The future is radically open

The future is radically open

Is the universe fundamentally predictable or unpredictable? Does the degree to which the future remains unknown reflect our own cognitive limitations, or the fundamentally open structure of reality? Earlier this week a remarkable panel comprising of Lee Smolin, Francesca Vidotto and John Vervaeke debated these questions during an IAI Live event, streamed in real time from the Institute of Art and Ideas in London. The universe, the panelists agreed, is a place of constant change and surprise, and its future remains fundamentally open.

Is the future predictable? Arguably the success of the natural sciences, physics in particular, is measured in terms of its predictive powers. Even quantum mechanics, a theory that challenged the deterministic picture of reality, still makes predictions, albeit probabilistic ones, with great accuracy – the greatest of any theory so far. But is this idea that reality has a certain order, that the future will resemble the past, and that we are capable of identifying the patterns that help us navigate time true? Or is reality and the future radically open, unpredictable, and capable of surprising us?
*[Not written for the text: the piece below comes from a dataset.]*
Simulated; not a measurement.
{"formula": "LaSbP2", "space_group": "Cm", "property": "relaxed structure and formation energy", "method": {"name": "r²SCAN", "program": "dft", "known_error": "On compounds other than oxides and halides in our tests, it missed measured formation enthalpies by 0.06 eV per atom and volumes by 1.6% on average. Its competing phases and elements may have used any of our builds. Put on one zero, their energies agreed within 0.13 meV per atom in nine of ten, but about one magnetic run in fifty ended in another state."}, "notes": ["A learned potential took the relaxation's first steps, and DFT finished it. No distortion of lower symmetry was looked for, except any that an order of spins or orbitals brings, so the crystal may be unstable against one.", "The values with spin–orbit coupling rest on a further run, with no atom moved. All the others leave it out.", "The hull is built from a list of measured and predicted phases of these elements, in the same method. Most of those were relaxed by a learned potential and then loosely by DFT, which in a few left the potential's cell as it was.", "A label such as P1 counts that element's sites, in the structure's order.", "Our list of phases has no other structure of this formula, so none was compared."], "caution": "Some of these results are doubtful; see the notes after them.", "values": {"formation_energy_eV_per_atom": -0.87, "energy_above_hull_meV_per_atom": 86, "cohesive_energy_eV_per_atom": 4.18, "band_gap_eV": 0.0, "states_at_fermi_level_per_eV_per_atom": 0.01, "unenhanced_sommerfeld_coefficient_mJ_per_K2_per_mol_of_atoms": 0.02, "density_g_per_cm3": 5.41, "volume_Å3_per_atom": 24.75, "magnetic_order": "none", "formation_energy_with_spin_orbit_eV_per_atom": -0.868, "band_gap_with_spin_orbit_eV": 0.0, "states_at_fermi_level_with_spin_orbit_per_eV_per_atom": 0.011, "dimensions_of_bonding": 3, "is_polar": true, "nearest_neighbours_Å": {"Sb–P": 2.46, "La–P": 3.0}, "neighbours": {"La": "7 P at 3.00 to 3.22 Å, 2 Sb at 3.38 and 3.55 Å and 2 La at 4.00 Å [2 more Sb at 4.06 Å]", "Sb": "5 P (1 at 2.46, 2 at 2.67 and 2 at 3.29 Å) and 2 La at 3.38 and 3.55 Å [2 more P at 3.80 Å]", "P1": "1 Sb at 2.46 Å and 4 La (2 at 3.00 and 2 at 3.01 Å)", "P2": "4 Sb (2 at 2.67 and 2 at 3.29 Å, the nearest two 97° apart) and 3 La (1 at 3.17 and 2 at 3.22 Å)"}, "shortest_distances_of_other_pairs_Å": {"Sb–Sb": 4.0}, "lowest_mixture_of_other_formulas": [{"formula": "LaP2", "space_group": "Cc", "share_of_atoms": 0.75, "formation_energy_eV_per_atom": -1.275, "structure_is_from": "the Materials Project"}, {"formula": "Sb", "share_of_atoms": 0.25}], "energy_above_that_mixture_meV_per_atom": 86}, "structure": {"cell": {"a": 11.361, "b": 3.999, "c": 4.36, "beta": 91.62}, "sites": [["La", "2a", 0, 0, 0], ["Sb", "2a", 0.237, 0, 0.5487], ["P", "2a", 0.4525, 0, 0.4979], ["P", "2a", 0.721, 0, 0.9509]], "relaxed_in": "r²SCAN", "before_relaxation": {"source": "a calculated one from the Alexandria database", "space_group": "Cm", "cell": {"a": 11.31, "b": 4.013, "c": 4.34, "beta": 91.26}, "sites": [["La", "2a", 0, 0, 0], ["Sb", "2a", 0.2377, 0, 0.5443], ["P", "2a", 0.4568, 0, 0.4989], ["P", "2a", 0.7194, 0, 0.9554]]}}, "notes_on_the_results": {"notes": ["The states at the Fermi level are averaged over about 0.1 eV. The mesh of k-points doesn't resolve so few, so they and the Sommerfeld coefficient are only rough.", "Through its 7 P, La shares faces with 2 La, edges with 2 La and 6 Sb, and corners with 8 La and 4 Sb. Through its 5 P, Sb shares edges with 6 La and 4 Sb, and corners with 4 La and 4 Sb (Sb–P–Sb 167°).", "The formation energy is relative to double hcp La, rhombohedral Sb and black P (measured enthalpies usually start from red P or else from white P, which lies higher).", "No moments survive from a start with parallel spins.", "It has no gap, as the valence and conduction bands overlap, by at least 0.11 eV.", "With spin–orbit coupling it has no gap, as the valence and conduction bands overlap by at least 0.17 eV. Without it there is none, as they overlap by at least 0.11 eV. The two overlaps come from different k-points, so a change in them needn't all be the coupling's.", "Its bands, in r²SCAN, touch or overlap only slightly, and that functional can close a real gap."]}, "run_times": {"relaxation_and_ground_state": ["The learned potential PET-MAD, first guess at the structure, which DFT may not use (4 atoms): 15 s on 4 vCPUs (AMD EPYC).", "r²SCAN single point, 4 runs (4 atoms): from 9 s (324 k-points, light settings) to 15 s (324 k-points, spin-polarised, light settings) on 4 vCPUs (AMD EPYC), summing to 48 s.", "r²SCAN relaxation (4 atoms, 200 k-points, 6 steps): 17 s on 4 vCPUs (AMD EPYC).", "r²SCAN relaxation (4 atoms, 2,112 k-points, 6 steps): 30 s on 16 vCPUs (AMD EPYC).", "r²SCAN single point with band energies, 2 runs (4 atoms, 480 k-points): 10 s (bands at 579 k-points) and 19 s (bands at 2,060 k-points) on 16 vCPUs (AMD EPYC).", "r²SCAN single point with band energies, 2 runs (4 atoms, 480 k-points): 11 s (bands at 46 k-points) and 12 s (bands at 30 k-points) on 4 vCPUs (AMD EPYC).", "r²SCAN single point with density of states (4 atoms, 1,500 k-points): 20 s on 16 vCPUs (AMD EPYC).", "r²SCAN+SOC single point with density of states (4 atoms, 1,500 k-points): 80 s on 16 vCPUs (AMD EPYC).", "r²SCAN+SOC single point with band energies (4 atoms, 1,500 k-points, bands at 11 k-points): 29 s on 16 vCPUs (AMD EPYC).", "Together these used 57 vCPU-minutes."]}}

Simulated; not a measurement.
{"formula": "Dy2Sb5", "space_group": "P2_1/m", "property": "electric field gradients and quadrupole couplings", "method": {"name": "r²SCAN+rVV10", "program": "our DFT code", "known_error": "In our tests on 74 crystals, 83 quadrupole couplings of various elements lay typically 10% from the measured ones, and within 25% four times in five, though small ones can be far off."}, "notes": ["The gradients are for atoms at rest. Vzz is the tensor's principal value of largest size. A coupling is the size of eQVzz/h, for the isotope's tabulated quadrupole moment Q (Stone, IAEA, INDC(NDS)-0833, 2021). A site's number counts its element's sites in the structure's order.", "Spin–orbit coupling is left out, which can move the gradients at and beside Sb. In our tests it moved some heavy elements' by next to nothing, and Bi's in Bi₂Se₃ by over half.", "In our tests on five metals of lanthanides with 4f in the core, each relaxed in both codes, our DFT code's and VASP's gradients at atoms other than the lanthanide and Pt differed by up to a quarter, and small ones and their asymmetries by more.", "Any hyperfine field from the 4f moments of Dy is left out.", "The remaining notes are on the crystal's structure and ground state.", "Dy is calculated as trivalent, with its 4f electrons held in the core, so their moment and levels are left out. Its PAW file is pslibrary's, regenerated with an added f projector that was set by agreement with VASP.", "The ground state's values with spin–orbit coupling are our DFT code's without it, plus the changes that VASP finds in r²SCAN, since our DFT code can't add it with our PAW files that hold 4f electrons in the core."], "caution": "Some of these results are doubtful; see the notes after them.", "structure": {"cell": {"a": 13.093, "b": 4.187, "c": 14.663, "beta": 102.5}, "sites": [["Dy", "2e", 0.0475, 0.25, 0.3626], ["Dy", "2e", 0.3313, 0.25, 0.5777], ["Dy", "2e", 0.3385, 0.25, 0.8547], ["Dy", "2e", 0.608, 0.25, 0.7715], ["Sb", "2e", 0.0284, 0.25, 0.0997], ["Sb", "2e", 0.1389, 0.25, 0.6765], ["Sb", "2e", 0.2792, 0.25, 0.0589], ["Sb", "2e", 0.287, 0.25, 0.3487], ["Sb", "2e", 0.5747, 0.25, 0.2654], ["Sb", "2e", 0.5757, 0.25, 0.5521], ["Sb", "2e", 0.5805, 0.25, 0.9754], ["Sb", "2e", 0.8469, 0.25, 0.1752], ["Sb", "2e", 0.8571, 0.25, 0.4809], ["Sb", "2e", 0.8606, 0.25, 0.7786]], "relaxed_in": "r²SCAN+rVV10", "starting_structure": "a calculated one from the Materials Project"}, "values": {"sites": {"Dy1": {"Vzz_1e21_V_per_m2": null}, "Dy2": {"Vzz_1e21_V_per_m2": null}, "Dy3": {"Vzz_1e21_V_per_m2": null}, "Dy4": {"Vzz_1e21_V_per_m2": null}, "Sb1": {"Vzz_1e21_V_per_m2": 5.71, "asymmetry": 0.57, "Vzz_axis": "towards a neighbouring Sb", "isotope": "121Sb", "quadrupole_coupling_size_MHz": 74.9, "highest_NQR_line_MHz": 21.3}, "Sb2": {"Vzz_1e21_V_per_m2": -47.9, "asymmetry": 0.19, "Vzz_axis": "at 88° to its shortest bond (to Sb)", "isotope": "121Sb", "quadrupole_coupling_size_MHz": 629, "highest_NQR_line_MHz": 187}, "Sb3": {"Vzz_1e21_V_per_m2": -42.0, "asymmetry": 0.08, "Vzz_axis": "at 88° to its shortest bond (to Sb)", "isotope": "121Sb", "quadrupole_coupling_size_MHz": 551, "highest_NQR_line_MHz": 165}, "Sb4": {"Vzz_1e21_V_per_m2": -39.1, "asymmetry": 0.02, "Vzz_axis": "at 88° to its shortest bond (to Sb)", "isotope": "121Sb", "quadrupole_coupling_size_MHz": 514, "highest_NQR_line_MHz": 154}, "Sb5": {"Vzz_1e21_V_per_m2": 1.7, "asymmetry": 0.07, "Vzz_axis": "at 64° to its shortest bond (to Dy)", "isotope": "121Sb", "quadrupole_coupling_size_MHz": 22.3, "highest_NQR_line_MHz": 6.7}, "Sb6": {"Vzz_1e21_V_per_m2": -41.7, "asymmetry": 0.07, "Vzz_axis": "at 88° to its shortest bond (to Sb)", "isotope": "121Sb", "quadrupole_coupling_size_MHz": 548, "highest_NQR_line_MHz": 164}, "Sb7": {"Vzz_1e21_V_per_m2": -41.0, "asymmetry": 0.09, "Vzz_axis": "at 89° to its shortest bond (to Sb)", "isotope": "121Sb", "quadrupole_coupling_size_MHz": 539, "highest_NQR_line_MHz": 161}, "Sb8": {"Vzz_1e21_V_per_m2": 21.6, "asymmetry": 0.45, "Vzz_axis": "at 28° to its shortest bond (to Sb)", "isotope": "121Sb", "quadrupole_coupling_size_MHz": 283, "highest_NQR_line_MHz": 82.0}, "Sb9": {"Vzz_1e21_V_per_m2": -16.7, "asymmetry": 0.98, "isotope": "121Sb", "quadrupole_coupling_size_MHz": 219, "highest_NQR_line_MHz": 58.0}, "Sb10": {"Vzz_1e21_V_per_m2": -38.5, "asymmetry": 0.05, "Vzz_axis": "at 90° to its shortest bond (to Sb)", "isotope": "121Sb", "quadrupole_coupling_size_MHz": 505, "highest_NQR_line_MHz": 151}}}, "ground_state": {"method": "r²SCAN+rVV10", "program": "our DFT code", "energy_above_hull_meV_per_atom": 13, "magnetic_order_without_4f_moments": "none"}, "notes_on_the_results": {"notes": ["In 10²¹ V/m², Vzz comes out as −5.59 (asymmetry 0.86) at Dy1, −1.4 (asymmetry 0.66) at Dy2, +3.43 (asymmetry 0.71) at Dy3 and −2.76 (asymmetry 0.02) at Dy4. That isn't given as a value, since the 4f electrons are frozen as a round shell, which leaves out their own gradient.", "At Sb1, a coarser mesh of k-points changes the gradient by 8%.", "At Sb5, a coarser mesh of k-points changes the gradient by 7%.", "By Löwdin's projections, Sb2's p orbital along the axis of Vzz holds 1.39 electrons, and the two across it 0.93 each on average; Sb3's p orbital along the axis of Vzz holds 1.42 electrons, and the two across it 0.97 each on average; Sb6's p orbital along the axis of Vzz holds 1.41 electrons, and the two across it 0.99 each on average. These counts move charge from anions to cations, so they compare only between sites with like neighbours, and to about 0.03 electron. In our tests such counts followed large changes of a gradient, but not always those of about 10%.", "Where the asymmetry is near 1, Vzz's sign and axis say little."]}, "run_times": {"this_property": ["Our DFT code, r²SCAN+rVV10 single point with electric field gradients, 2 runs (28 atoms): 36 s (72 k-points) and 48 s (120 k-points) on 16 vCPUs (AMD EPYC).", "Our DFT code, r²SCAN+rVV10 single point (28 atoms, 120 k-points): 82 s on 16 vCPUs (AMD EPYC).", "Together these used 44 vCPU-minutes."]}}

These were some of the questions that radical theoretical physicist Lee Smolin, professor of physics, astronomy and philosophy Francesca Vidotto, and professor of cognitive science, John Vervaeke, tackled during a live online debate for the Institute of Art and Ideas earlier this month. The discussion ended up focusing less on the cognitive limitations of humans and more on the very nature of reality itself and the extent to which it lends itself to predictability. Then again, John Vervake argued that there is a lot more continuity between the cognitive structure of the human mind, and the structure of reality itself.

Lee Smolin kicked off the discussion by saying that while we can of course predict some things, the idea that the future is entirely predictable is part of a metaphysical fantasy based on a particular conception of the laws of nature. For him, the best expression of this Newtonian paradigm of determinism is found not in the writings of Sir Isaac, but the playwright Tom Stoppard. In his famous play Arcadiathe character of Thomasina is fascinated by the idea that the future is, in principle, knowable:

“If you could stop every atom in its position and direction, and if your mind could comprehend all the actions thus suspended, then if you were really, really good at algebra you could write the formula for all the future; and although nobody can be so cleaver to do it, the formula must exist just as if one could.”


For Smolin, the universe is best thought of not as a collection of things but of events, constantly created by time. According to this picture, which echoes the French philosopher Henri Bergson, the future remains radically open.


This picture of reality, Smolin argued, seductive as it is, is dead and the reason for that has to do with the ontology on which it’s based. Newton’s universe was made up of billiard balls, bouncing against each other in accordance with strict laws of motion. But for Lee Smolin, the universe is best thought of not as a collection of things but of events, constantly created by time. According to this picture, which echoes the French philosopher Henri Bergson, the future remains radically open, and the past is there only insofar as it’s reflected in present knowledge. Only the present is real.

Francesca Vidotto, co-author with Carlo Rovelli, of Covariant Loop Quantum Gravity, presented a more mainstream picture of how physics thinks about prediction. As a cosmologist, Vidotto explained, she is used to looking at a picture of the universe, and then running the film, as it were, backwards, to see what happened in the past. We can do the same for the future, she argued, and predict things like the eventual heat death of the universe. The main qualification Vidotto made was that these pictures of the universe in was in the past and as it will be in the future that physics puts together are very coarse-grained. The detail of each picture remains rather fuzzy.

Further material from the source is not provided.